START EXTRACTED TEXT
SERMON OF JUNE 14, 2009
M. Bruce McKay
Pilgrim - St. Luke=s United Church of Christ
"The Mustard Seed Movement"
2 Corinthians 5:6-10, 14-17, Mark 4:26-34
We’ve had lots of evidence this week of the death dealing forces at work in our world.
Renee Greco, a 24 year old woman with dreams of becoming a social worker, was brutally murdered by two residents of the Lockport group home for troubled teens where she was working.
Kowat Rual came to Buffalo at the age of 7, fleeing the violence in Sudan with his 4 brothers and his mother. Their lives were at risk because his father was a Christian. While he survived the violence in Sudan, he didn’t survive life on Buffalo’s West Side. His body washed up on the shore of the Buffalo River last Tuesday morning, less than a month before his 16th birthday.
Just before 2:00 pm that afternoon, near the intersection of Grant St. and West Delevan, 3 young men in their 20’s were shot by someone in a passing car. One of them later died.
At about the same time, on the same day, Stephen T. Johns, a 39 year old security guard at the Holocaust Memorial Museum in Washington, DC opened the door for James W. von Brunn, an 88 year old man, who then murdered him with a .22-caliber rifle. Von Brunn has a violent history as an anti-Semitic, white supremacist.
Having witnessed the pervasive presence of crime, violence, hatred and death this week we come to church and hear Jesus talk about the mysterious and mighty power of a mustard seed.
END EXTRACTED TEXT
Answer these from the sermon on the mustard seed.
1. How old was Kowat Rual when he came to Buffalo?
2. Near which intersection were three young men shot?
3. What was the caliber of the rifle used to kill Stephen T. Johns?
START DATASET CONTENT
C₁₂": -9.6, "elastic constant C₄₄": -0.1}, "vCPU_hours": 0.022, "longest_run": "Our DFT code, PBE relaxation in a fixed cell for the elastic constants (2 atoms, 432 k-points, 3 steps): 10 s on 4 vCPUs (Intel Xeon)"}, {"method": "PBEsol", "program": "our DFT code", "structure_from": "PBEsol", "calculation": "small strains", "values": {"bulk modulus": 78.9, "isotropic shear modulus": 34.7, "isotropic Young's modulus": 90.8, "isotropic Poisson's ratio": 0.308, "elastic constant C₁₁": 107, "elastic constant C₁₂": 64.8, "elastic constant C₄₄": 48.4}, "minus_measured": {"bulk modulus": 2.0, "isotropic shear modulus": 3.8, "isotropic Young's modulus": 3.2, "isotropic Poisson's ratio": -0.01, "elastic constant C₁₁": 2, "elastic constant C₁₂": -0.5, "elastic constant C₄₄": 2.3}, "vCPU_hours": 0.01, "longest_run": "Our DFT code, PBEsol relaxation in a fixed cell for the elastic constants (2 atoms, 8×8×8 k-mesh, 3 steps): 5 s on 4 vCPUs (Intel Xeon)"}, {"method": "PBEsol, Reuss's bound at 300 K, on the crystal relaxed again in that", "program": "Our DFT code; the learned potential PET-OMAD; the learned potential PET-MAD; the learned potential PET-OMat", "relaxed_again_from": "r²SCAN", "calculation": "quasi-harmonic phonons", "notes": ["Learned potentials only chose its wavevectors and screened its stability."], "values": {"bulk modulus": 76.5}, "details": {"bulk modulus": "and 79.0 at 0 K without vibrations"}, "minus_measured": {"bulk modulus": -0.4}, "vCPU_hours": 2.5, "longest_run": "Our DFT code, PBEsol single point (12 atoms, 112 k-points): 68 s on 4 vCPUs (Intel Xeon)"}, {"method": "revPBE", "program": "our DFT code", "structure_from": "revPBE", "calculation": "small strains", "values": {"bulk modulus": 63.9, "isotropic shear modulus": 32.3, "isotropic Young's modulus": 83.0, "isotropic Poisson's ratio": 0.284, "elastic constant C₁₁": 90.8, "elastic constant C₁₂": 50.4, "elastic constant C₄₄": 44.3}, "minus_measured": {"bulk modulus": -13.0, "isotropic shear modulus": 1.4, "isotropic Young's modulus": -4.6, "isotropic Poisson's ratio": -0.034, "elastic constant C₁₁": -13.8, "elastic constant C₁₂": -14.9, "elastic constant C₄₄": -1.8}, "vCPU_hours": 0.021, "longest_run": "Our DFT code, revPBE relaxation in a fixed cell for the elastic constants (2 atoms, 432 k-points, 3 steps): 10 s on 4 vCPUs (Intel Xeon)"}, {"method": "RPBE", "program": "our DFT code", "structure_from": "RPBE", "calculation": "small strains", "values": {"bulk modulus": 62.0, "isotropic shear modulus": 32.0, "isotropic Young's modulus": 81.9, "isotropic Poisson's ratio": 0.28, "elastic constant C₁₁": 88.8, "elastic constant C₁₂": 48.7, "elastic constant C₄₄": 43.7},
END DATASET CONTENT
START DATASET CONTENT
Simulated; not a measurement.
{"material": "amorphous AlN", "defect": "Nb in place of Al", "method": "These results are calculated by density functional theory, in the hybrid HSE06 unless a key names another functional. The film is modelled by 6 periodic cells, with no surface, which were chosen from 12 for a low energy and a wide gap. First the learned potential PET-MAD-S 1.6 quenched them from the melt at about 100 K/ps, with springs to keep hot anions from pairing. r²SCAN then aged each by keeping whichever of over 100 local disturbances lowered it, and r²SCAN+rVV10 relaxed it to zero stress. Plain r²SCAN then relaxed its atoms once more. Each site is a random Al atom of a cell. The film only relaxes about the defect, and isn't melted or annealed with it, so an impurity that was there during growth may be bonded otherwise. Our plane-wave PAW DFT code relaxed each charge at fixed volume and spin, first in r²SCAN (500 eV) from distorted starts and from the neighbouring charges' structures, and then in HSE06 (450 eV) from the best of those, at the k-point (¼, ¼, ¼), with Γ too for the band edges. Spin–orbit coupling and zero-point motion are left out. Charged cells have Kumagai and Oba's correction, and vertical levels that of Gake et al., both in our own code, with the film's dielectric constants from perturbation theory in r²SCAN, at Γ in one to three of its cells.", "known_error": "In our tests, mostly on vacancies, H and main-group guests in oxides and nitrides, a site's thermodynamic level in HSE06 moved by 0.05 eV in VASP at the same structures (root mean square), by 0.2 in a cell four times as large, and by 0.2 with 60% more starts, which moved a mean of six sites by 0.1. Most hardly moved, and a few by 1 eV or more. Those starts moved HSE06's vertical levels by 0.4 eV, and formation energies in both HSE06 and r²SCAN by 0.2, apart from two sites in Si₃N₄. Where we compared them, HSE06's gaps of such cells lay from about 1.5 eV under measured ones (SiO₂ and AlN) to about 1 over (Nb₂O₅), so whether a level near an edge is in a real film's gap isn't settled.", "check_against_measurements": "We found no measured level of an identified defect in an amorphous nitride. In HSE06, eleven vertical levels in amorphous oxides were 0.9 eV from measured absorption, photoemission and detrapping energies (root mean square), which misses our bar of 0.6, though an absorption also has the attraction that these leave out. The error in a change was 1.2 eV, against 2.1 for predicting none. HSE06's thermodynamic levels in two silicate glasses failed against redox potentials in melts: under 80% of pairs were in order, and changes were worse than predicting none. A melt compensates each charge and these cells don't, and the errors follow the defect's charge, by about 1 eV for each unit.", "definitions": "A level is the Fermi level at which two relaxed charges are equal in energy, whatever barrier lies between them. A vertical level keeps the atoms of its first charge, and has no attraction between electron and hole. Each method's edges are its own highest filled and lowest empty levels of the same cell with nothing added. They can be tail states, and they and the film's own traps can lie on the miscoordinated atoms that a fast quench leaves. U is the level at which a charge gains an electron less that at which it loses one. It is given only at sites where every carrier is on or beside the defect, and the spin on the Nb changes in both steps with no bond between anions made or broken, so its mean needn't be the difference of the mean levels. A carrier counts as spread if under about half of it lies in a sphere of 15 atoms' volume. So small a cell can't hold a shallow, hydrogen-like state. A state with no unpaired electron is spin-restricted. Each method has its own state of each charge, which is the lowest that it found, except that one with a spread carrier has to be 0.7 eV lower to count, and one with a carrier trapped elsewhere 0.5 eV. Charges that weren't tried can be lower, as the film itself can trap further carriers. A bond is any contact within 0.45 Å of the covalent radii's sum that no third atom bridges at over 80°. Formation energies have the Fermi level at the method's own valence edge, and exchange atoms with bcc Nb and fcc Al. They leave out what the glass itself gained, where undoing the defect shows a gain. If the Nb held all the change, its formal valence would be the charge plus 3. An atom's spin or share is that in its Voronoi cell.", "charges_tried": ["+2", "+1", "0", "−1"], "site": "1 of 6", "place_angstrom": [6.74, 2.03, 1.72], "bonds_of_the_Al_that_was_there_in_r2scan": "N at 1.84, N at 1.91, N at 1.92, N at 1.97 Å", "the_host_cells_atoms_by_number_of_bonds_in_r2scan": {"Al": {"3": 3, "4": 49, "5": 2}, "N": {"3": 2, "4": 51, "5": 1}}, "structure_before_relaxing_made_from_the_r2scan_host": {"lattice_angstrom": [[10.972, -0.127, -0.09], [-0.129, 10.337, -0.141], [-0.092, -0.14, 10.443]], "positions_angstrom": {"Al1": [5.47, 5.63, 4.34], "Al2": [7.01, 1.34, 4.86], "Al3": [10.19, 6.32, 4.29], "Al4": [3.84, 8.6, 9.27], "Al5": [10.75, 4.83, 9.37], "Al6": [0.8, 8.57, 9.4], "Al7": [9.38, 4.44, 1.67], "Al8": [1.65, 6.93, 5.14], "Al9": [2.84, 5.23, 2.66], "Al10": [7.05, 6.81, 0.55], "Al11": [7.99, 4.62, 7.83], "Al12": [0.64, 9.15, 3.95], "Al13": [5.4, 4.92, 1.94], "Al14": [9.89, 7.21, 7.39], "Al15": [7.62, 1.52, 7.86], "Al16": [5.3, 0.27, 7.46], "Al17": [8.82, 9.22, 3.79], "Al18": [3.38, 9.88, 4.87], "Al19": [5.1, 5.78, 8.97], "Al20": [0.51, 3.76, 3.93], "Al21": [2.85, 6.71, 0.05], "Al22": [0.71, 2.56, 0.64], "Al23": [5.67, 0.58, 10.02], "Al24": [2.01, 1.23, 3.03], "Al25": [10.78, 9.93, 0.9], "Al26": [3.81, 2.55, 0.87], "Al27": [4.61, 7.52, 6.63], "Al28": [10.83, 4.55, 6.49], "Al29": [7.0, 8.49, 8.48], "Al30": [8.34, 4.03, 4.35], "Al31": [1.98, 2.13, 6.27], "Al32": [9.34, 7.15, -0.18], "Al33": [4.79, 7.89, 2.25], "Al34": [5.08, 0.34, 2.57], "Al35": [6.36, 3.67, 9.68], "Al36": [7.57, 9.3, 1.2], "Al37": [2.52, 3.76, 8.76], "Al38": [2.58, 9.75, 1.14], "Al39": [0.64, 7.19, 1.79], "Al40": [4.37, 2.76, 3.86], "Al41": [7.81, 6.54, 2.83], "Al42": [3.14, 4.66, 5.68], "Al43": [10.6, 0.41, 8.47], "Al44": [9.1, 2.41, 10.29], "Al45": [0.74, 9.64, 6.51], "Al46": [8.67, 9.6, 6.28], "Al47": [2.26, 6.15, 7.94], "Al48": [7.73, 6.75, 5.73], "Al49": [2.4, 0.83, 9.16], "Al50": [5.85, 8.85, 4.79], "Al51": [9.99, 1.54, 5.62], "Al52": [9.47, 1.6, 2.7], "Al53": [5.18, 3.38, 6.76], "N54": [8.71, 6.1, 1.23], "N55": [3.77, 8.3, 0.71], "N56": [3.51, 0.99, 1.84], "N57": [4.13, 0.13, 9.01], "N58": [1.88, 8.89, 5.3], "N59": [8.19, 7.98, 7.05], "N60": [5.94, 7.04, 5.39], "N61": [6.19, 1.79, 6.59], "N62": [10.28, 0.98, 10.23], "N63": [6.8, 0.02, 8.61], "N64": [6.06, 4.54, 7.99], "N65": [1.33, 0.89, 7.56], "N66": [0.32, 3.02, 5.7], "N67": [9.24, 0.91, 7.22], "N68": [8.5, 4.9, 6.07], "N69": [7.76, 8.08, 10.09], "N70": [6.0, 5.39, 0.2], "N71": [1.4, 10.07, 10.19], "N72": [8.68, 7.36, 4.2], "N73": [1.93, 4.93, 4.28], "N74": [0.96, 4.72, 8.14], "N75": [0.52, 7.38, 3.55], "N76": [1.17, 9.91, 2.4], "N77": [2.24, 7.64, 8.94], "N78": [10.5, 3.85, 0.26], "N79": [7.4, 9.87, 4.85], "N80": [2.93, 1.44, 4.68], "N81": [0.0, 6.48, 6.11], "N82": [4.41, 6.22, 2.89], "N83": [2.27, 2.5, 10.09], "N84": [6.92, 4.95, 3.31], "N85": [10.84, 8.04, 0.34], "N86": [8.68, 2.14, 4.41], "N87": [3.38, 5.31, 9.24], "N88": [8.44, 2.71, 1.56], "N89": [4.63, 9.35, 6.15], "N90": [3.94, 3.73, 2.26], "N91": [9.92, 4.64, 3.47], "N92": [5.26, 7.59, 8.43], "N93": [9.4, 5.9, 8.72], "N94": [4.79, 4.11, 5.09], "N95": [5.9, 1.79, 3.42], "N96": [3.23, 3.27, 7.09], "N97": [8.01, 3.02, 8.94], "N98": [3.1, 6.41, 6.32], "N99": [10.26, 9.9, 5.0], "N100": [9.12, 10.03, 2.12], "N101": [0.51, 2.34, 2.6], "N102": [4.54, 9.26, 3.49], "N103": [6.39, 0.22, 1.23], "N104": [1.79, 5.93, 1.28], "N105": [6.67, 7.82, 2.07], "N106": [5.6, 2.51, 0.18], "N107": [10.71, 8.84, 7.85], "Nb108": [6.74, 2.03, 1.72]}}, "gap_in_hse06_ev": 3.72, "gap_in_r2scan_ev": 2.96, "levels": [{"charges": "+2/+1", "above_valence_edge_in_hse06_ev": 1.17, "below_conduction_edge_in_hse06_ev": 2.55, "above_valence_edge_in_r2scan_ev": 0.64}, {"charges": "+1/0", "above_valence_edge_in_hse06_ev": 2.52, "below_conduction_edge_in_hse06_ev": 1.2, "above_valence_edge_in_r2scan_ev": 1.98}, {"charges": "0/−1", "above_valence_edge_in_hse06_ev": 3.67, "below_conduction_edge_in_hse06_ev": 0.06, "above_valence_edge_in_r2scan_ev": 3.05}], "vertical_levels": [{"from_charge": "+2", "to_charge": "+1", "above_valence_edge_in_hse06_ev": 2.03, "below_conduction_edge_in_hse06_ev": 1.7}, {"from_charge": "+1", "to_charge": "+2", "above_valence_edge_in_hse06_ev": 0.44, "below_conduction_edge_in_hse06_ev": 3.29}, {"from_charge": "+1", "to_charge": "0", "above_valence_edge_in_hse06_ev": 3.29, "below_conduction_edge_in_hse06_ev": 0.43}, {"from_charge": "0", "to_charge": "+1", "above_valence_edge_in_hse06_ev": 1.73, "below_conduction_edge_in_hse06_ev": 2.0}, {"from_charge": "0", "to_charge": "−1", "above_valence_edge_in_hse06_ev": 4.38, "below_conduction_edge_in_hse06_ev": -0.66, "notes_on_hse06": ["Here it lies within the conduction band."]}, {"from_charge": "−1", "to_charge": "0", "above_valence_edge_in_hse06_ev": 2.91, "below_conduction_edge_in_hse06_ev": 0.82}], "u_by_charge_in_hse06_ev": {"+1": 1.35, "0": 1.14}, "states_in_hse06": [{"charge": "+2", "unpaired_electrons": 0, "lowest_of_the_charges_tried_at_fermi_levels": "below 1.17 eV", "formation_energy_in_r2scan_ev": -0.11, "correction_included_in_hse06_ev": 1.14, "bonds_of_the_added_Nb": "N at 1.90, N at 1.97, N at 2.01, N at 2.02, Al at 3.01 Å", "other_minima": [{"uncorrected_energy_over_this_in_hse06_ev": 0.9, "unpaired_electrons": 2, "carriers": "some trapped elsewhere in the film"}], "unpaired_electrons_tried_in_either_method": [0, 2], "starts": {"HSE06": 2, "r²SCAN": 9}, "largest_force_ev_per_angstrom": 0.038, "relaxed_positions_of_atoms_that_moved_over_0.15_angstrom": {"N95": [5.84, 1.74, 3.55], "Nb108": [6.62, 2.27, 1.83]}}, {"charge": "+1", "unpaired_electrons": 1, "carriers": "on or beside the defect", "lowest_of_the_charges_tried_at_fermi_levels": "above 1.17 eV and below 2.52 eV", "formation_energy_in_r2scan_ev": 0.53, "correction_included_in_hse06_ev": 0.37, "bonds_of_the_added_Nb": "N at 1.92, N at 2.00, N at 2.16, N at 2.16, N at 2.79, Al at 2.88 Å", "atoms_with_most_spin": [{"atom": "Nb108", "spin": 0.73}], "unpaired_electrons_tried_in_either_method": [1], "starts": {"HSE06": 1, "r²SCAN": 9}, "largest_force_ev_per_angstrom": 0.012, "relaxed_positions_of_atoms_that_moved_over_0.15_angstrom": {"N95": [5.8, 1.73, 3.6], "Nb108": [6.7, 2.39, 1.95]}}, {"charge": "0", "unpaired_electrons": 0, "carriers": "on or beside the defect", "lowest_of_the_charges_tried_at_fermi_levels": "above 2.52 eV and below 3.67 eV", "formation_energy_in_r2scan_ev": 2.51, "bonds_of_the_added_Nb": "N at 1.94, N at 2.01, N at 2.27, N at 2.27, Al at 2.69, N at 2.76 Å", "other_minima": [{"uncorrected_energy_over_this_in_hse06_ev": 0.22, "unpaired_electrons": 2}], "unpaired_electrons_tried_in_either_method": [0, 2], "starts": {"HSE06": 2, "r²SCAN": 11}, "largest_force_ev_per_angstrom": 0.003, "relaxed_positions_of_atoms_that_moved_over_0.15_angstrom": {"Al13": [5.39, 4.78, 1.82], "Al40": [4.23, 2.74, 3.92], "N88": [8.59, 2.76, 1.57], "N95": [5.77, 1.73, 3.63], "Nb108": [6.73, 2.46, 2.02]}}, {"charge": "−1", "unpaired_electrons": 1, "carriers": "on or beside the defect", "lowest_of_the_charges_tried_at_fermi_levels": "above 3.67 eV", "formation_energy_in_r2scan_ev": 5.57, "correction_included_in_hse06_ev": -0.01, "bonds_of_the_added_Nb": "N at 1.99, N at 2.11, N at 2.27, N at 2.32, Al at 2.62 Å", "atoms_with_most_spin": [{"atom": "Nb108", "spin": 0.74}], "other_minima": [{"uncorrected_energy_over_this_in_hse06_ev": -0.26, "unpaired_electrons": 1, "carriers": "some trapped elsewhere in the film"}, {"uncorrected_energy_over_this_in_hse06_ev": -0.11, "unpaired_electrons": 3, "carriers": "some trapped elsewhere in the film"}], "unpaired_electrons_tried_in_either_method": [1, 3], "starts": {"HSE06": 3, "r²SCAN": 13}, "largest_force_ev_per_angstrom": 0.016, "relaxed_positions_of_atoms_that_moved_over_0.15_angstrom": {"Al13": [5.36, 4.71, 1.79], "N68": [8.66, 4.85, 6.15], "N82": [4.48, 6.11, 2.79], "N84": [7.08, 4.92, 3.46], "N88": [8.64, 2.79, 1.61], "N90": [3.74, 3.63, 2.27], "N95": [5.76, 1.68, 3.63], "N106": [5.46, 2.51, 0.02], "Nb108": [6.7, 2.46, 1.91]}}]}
END DATASET CONTENT
» RESULT FOR THIS EXERCISE:
1. 7
2. Grant St. and West Delevan
3. .22-caliber